Thirdly, as illustrated in FIG. 7, the first dielectric layer 122 is formed on the second dielectric layer 124. The first dielectric layer 122 can be formed by printing, for example, dielectric paste, and the first dielectric layer 122 can be formed with a greater thickness than the second dielectric layer 124.
After these processes, as illustrated in FIG. 8, the remaining portion of the second dielectric layer 124 is formed on the first dielectric layer 122. Like the process of forming the portion of the second dielectric layer 124, the remaining portion of the second dielectric layer 124 can be formed with a thickness of 1 micrometer or less by way of sputtering. In this case, the remaining portion of the second dielectric layer 124 can be formed such that the remaining portion of the second dielectric layer 124 can surround the first dielectric layer 122.
Next, as illustrated in FIG. 9, another magnetic layer 140 is formed on the remaining portion of the second dielectric layer 124. The present process is also performed by, for example, depositing cobalt (Co), iron (Fe) or nickel (Ni) by way of sputtering, and the present magnetic layer 140 can be formed with a thickness of, for example, 1 micrometer or less.
Then, as illustrated in FIG. 10, the second electrode 130 is formed on the magnetic layer 140. The second electrode 130 can be made of copper (Cu) or gold (Au) and formed, for example, by way of sputtering or through the evaporation.
While the spirit of the invention has been described in detail with reference to a particular embodiment, the embodiment is for illustrative purposes only and shall not limit the invention. It is to be appreciated that those skilled in the art can change or modify the embodiment without departing from the scope and spirit of the invention. As such, many embodiments other than that set forth above can be found in the appended claims.

Claims

1. A capacitor comprising:

a first electrode;

a dielectric substance formed on the first electrode;

a second electrode formed on the dielectric substance; and

a magnetic layer interposed between the dielectric substance and at least one of the first electrode and the second electrode.

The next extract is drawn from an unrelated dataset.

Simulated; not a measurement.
{"film": "amorphous InGaZnO₄ (cooled at 270 K/ps)", "defect": "one added H", "method": "Plane-wave PAW DFT in VASP 6.6.1, with the potentials In_d, Ga_d_GW, Zn, O and H, at 450 eV, in a periodic amorphous cell of about 72 metal atoms, made self-consistent at the one k-point (¼, ¼, ¼). Each run begins with a rough one in PBEsol, which in a charged cell gives a BRMIX warning, as it starts from neutral atoms. Every run is a single point at a structure that r²SCAN relaxed in our DFT code, in a cell that a learned potential had quenched. A defect's structure is a minimum from a search about one site. It needn't be the lowest there, nor its charge the stable one. The cell has one defect for about 100 O, and a uniform background cancels any charge. Its O are matched to the perfect film's by the least movement, which also names any vacant site, and a distance from the defect is from the nearest of that site and its H. The O K edge is the absorption of X-rays by one O's 1s electron, in the dipole approximation, as the mean of three polarisations. The cell is made self-consistent, without spin, with a whole 1s electron or half of one taken from that O and from the cell, in the meta-GGA r²SCAN or LAK. With that density held, the empty levels are found at four special k-points. A line's energy is its level, plus the cost in total energy of the whole hole in the same functional, plus one constant for each method, which puts crystalline ZnO's highest peak at 537.6 eV, the median of seven published spectra, which span 1.1 eV. Lines are Gaussians, 1 eV wide at half height, and there are no vibrations or excitations of a second electron. Everything is for 528 to 548 eV. The edge is where the cross-section first reaches 0.25 Mb, the mean energy is weighted by it, and a peak is a maximum that stands out by 3% of the highest. An initial-state shift is the depth of r²SCAN's 1s level with no hole, less the mean in the perfect cell. For that, the levels of the half of the atoms that lie furthest from the defect are aligned with the perfect cell's. The O is the hydroxyl's, or at a vacancy the one within 4 Å whose level the vacancy changes most, up or down. It's compared with the O at the same site of the perfect film. A film's spectrum would be the mean over all its O. In, Ga and Zn count as bonded to O within 2.65, 2.35 and 2.5 Å, and to H within 2.45, 2.2 and 2.25, and H to O within 1.3.", "film's_making": "The film is modelled by 8 cubic, periodic and stoichiometric cells of 168 atoms, with no surface and no hydrogen of their own. A learned potential cooled each from a melt, at 270 K/ps from 1,900 to 700 K, at no pressure. r²SCAN relaxed the cells to zero pressure, though a cube keeps a shear stress of about 1 GPa, and aged them: it put a vacancy (neutral, and +2) or a proton at each O, or a hydride beside each metal atom, relaxed, undid that and relaxed again, and kept any form that was over 0.04 eV lower with no O–O or metal–metal bond. A wider search can still find lower ones. A sputtered or ALD film isn't made so, and its structure may differ.", "known_errors": "At three sites in r²SCAN with a whole hole, a 3×3×3 mesh in place of the four k-points changed the cross-section by 1% on average, and moved the edge and peaks by at most 0.1 eV, though a faint peak can come or go. No larger cell was tried, and no second code has repeated a spectrum.", "lab_check": "Six measured peaks of crystalline β-Ga₂O₃, In₂O₃ and Mg(OH)₂ were compared with our nearest ones. On the scale that we had fixed beforehand, from the highest peaks of ZnO and MgO, r²SCAN's with a whole hole were 1.0 eV off on average, or 30% of the peaks' spacing, which misses our bar of 15%. That matched different peaks of MgO, so after seeing the spectra we set the scale here on ZnO alone. On it the miss is 0.5 eV (15%) with a whole hole in either functional, which is no fresh test. Half a hole does as well on the oxides, but gives no separate first peak in the hydroxide. The heights weren't checked, and we found no measured spectrum of a film like these or of a defect.", "series": "O K edges: added H atoms in amorphous InGaZnO₄ (cooled at 270 K/ps)", "cell": {"name": "cell 2, site 133", "atoms_with_no_defect": "In24 Ga24 Zn24 O96", "side_Å": 13.05, "film's_density_g/cm³": 5.75}, "charge": "+1", "hydrogen_is": "a hydroxyl", "atoms_within_4_Å_of_the_defect_or_described_below,_by_their_numbers_in_this_cell,_xyz_in_Å": "H 168: 0.00 0.00 0.00; O 143: 0.76 -0.46 -0.42; O 133: -1.36 1.02 0.10; Zn 57: 2.14 0.91 -0.15; In 15: 0.52 -0.13 -2.52; Ga 46: -2.44 -0.01 -0.97; Zn 56: -1.27 -2.06 1.09; O 166: 0.07 -1.53 2.21; O 98: 1.15 1.87 -1.81; O 127: -2.33 -1.80 -0.43; In 1: -0.51 2.79 -0.91; O 118: -1.62 -0.61 -2.56; Zn 51: -1.96 1.86 1.80; Zn 64: 1.53 -2.60 1.63; O 73: 2.12 2.48 1.10; O 94: 0.30 -2.74 -2.29; Zn 61: -0.78 -0.39 3.48; O 81: -0.52 1.61 3.20; O 152: 2.35 -2.80 -0.10; Ga 38: -1.52 -2.67 -2.02; O 101: 3.31 0.01 1.79; O 114: -1.14 3.56 1.03; O 147: 3.80 0.30 -1.00", "O": "atom 143", "is": "a hydroxyl's O", "neighbours_(and_how_many_O_each_metal_has)": "Zn at 1.97 Å (5 O), In at 2.13 Å (6 O); H at 0.984 Å", "from_the_defect_Å": 0.98, "in_the_perfect_film": "Zn at 1.89 Å (4 O), Zn at 1.97 Å (5 O), In at 2.09 Å (6 O)", "moved_from_there_Å": 0.66, "initial-state_shift_in_r²SCAN_eV": -0.16, "of_which_the_change_from_the_perfect_film_eV": 0.29, "absorption_in_the_perfect_film": {"cross-section_in_Mb_at_every_0.5_eV_from_528_eV": {"r²SCAN, whole hole": "0.00 0.00 0.00 0.00 0.03 0.07 0.15 0.32 0.58 0.79 0.80 0.80 0.83 0.72 0.56 0.49 0.51 0.52 0.56 0.72 0.89 0.92 0.81 0.69 0.59 0.51 0.46 0.42 0.39 0.38 0.39 0.37 0.35 0.38 0.39 0.38 0.36 0.35 0.36 0.38 0.41", "r²SCAN, half a hole": "0.00 0.00 0.00 0.02 0.05 0.11 0.20 0.39 0.63 0.77 0.81 0.87 0.91 0.82 0.65 0.59 0.59 0.57 0.65 0.80 0.96 1.02 0.96 0.86 0.77 0.71 0.63 0.54 0.49 0.49 0.47 0.44 0.46 0.48 0.46 0.43 0.39 0.38 0.41 0.44 0.46", "LAK, whole hole": "0.00 0.00 0.00 0.01 0.03 0.08 0.16 0.34 0.60 0.79 0.79 0.80 0.79 0.66 0.51 0.46 0.49 0.49 0.55 0.72 0.87 0.88 0.78 0.66 0.56 0.49 0.45 0.41 0.38 0.38 0.38 0.37 0.35 0.38 0.39 0.37 0.36 0.34 0.35 0.38 0.40"}, "peaks_in_eV_(and_Mb)": {"r²SCAN, whole hole": "533.9 (0.84), 538.3 (0.93), 544.8 (0.39)", "r²SCAN, half a hole": "533.9 (0.91), 538.4 (1.02), 544.4 (0.48)", "LAK, whole hole": "533.7 (0.81), 538.2 (0.89), 544.7 (0.39)"}, "edge_eV": {"r²SCAN, whole hole": 531.33, "r²SCAN, half a hole": 531.15, "LAK, whole hole": 531.28}, "mean_energy_eV": {"r²SCAN, whole hole": 538.5, "r²SCAN, half a hole": 538.62, "LAK, whole hole": 538.49}}, "absorption_with_the_defect": {"cross-section_in_Mb_at_every_0.5_eV_from_528_eV": {"r²SCAN, whole hole": "0.00 0.00 0.00 0.00 0.00 0.00 0.02 0.05 0.11 0.20 0.34 0.50 0.56 0.63 0.71 0.67 0.63 0.73 0.94 0.94 0.90 1.07 1.20 1.06 0.88 0.83 0.76 0.64 0.54 0.46 0.45 0.44 0.38 0.35 0.38 0.43 0.43 0.41 0.39 0.37 0.38", "r²SCAN, half a hole": "0.00 0.00 0.00 0.00 0.00 0.01 0.04 0.07 0.13 0.22 0.36 0.47 0.52 0.56 0.62 0.63 0.56 0.60 0.69 0.66 0.71 0.93 1.11 1.12 1.07 1.01 1.00 1.11 1.06 0.81 0.69 0.58 0.49 0.48 0.53 0.54 0.52 0.49 0.46 0.47 0.47", "LAK, whole hole": "0.00 0.00 0.00 0.00 0.00 0.00 0.01 0.04 0.09 0.18 0.31 0.47 0.57 0.64 0.71 0.67 0.64 0.73 0.95 0.94 0.84 1.00 1.16 1.06 0.86 0.82 0.76 0.64 0.54 0.46 0.43 0.44 0.40 0.36 0.37 0.42 0.43 0.41 0.39 0.37 0.37"}, "peaks_in_eV_(and_Mb)": {"r²SCAN, whole hole": "535.0 (0.71), 537.2 (0.97), 539.0 (1.20), 545.6 (0.44)", "r²SCAN, half a hole": "535.3 (0.64), 539.2 (1.13), 541.7 (1.13), 545.3 (0.54)", "LAK, whole hole": "535.0 (0.71), 537.2 (0.99), 539.0 (1.17), 545.7 (0.43)"}, "edge_eV": {"r²SCAN, whole hole": 532.7, "r²SCAN, half a hole": 532.63, "LAK, whole hole": 532.79}, "mean_energy_eV": {"r²SCAN, whole hole": 539.48, "r²SCAN, half a hole": 540.1, "LAK, whole hole": 539.5}}, "change_from_the_perfect_film_eV": {"edge": {"r²SCAN, whole hole": 1.37, "r²SCAN, half a hole": 1.48, "LAK, whole hole": 1.51}, "mean energy": {"r²SCAN, whole hole": 0.98, "r²SCAN, half a hole": 1.48, "LAK, whole hole": 1.01}}, "run_times": ["r²SCAN ground state, with core levels and field gradients, in VASP, 2 runs (168 to 169 atoms): 483 to 799 s each on 16 vCPUs (AMD EPYC, Intel Xeon).", "r²SCAN single point with a core hole, and its absorption at that density, in VASP, 2 runs (168 to 169 atoms): 2,222 to 2,814 s each on 16 vCPUs (AMD EPYC).", "r²SCAN single point with half a core hole, and its absorption at that density, in VASP, 2 runs (168 to 169 atoms): 1,340 to 2,103 s each on 16 vCPUs (AMD EPYC).", "LAK single point with a core hole, and its absorption at that density, in VASP, 2 runs (168 to 169 atoms): 2,019 to 3,711 s each on 16 vCPUs (Intel Xeon).", "LAK ground state, with core levels and field gradients, in VASP, 2 runs (168 to 169 atoms): 852 to 978 s each on 16 vCPUs (AMD EPYC, Intel Xeon)."]}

2. The capacitor of claim 1, wherein the magnetic layer is made of a material comprising at least one selected from a group consisting of cobalt (Co), iron (Fe) and nickel (Ni).

3. The capacitor of claim 1, wherein the magnetic layer is interposed both between the first electrode and the dielectric substance and between the second electrode and the dielectric substance.

4. The capacitor of claim 1, wherein the dielectric substance comprises:

a first dielectric layer; and

a second dielectric layer formed on the first dielectric layer and having less dielectric loss than the first dielectric layer.

5. The capacitor of claim 4, wherein a dielectric constant of the second dielectric layer is greater than 4 and smaller than a dielectric constant of the first dielectric layer.

6. The capacitor of claim 4, wherein the second dielectric layer is made of a material comprising metal oxide.

7. The capacitor of claim 6, wherein the metal oxide is an amorphous substance.

8. The capacitor of claim 7, wherein the metal oxide is made of a material comprising at least one selected from a group consisting of BiZnNb oxides, BiTi oxides, BiNb oxides, BiCuNb oxides and BiMgNb oxides.

9. The capacitor of claim 4, wherein the first dielectric layer is made of a material comprising polymer resin and a conductive substance.

10. The capacitor of claim 9, wherein the conductive substance is made of a material comprising at least one selected from a group consisting of carbon black, carbon nanotube, carbon nanowire, carbon fiber, metal, metal oxide and graphite.

11. The capacitor of claim 4, wherein the second dielectric layer is formed on one surface and the other surface of the first dielectric layer.

12. The capacitor of claim 11, wherein the second dielectric layer is formed to surround the first dielectric layer.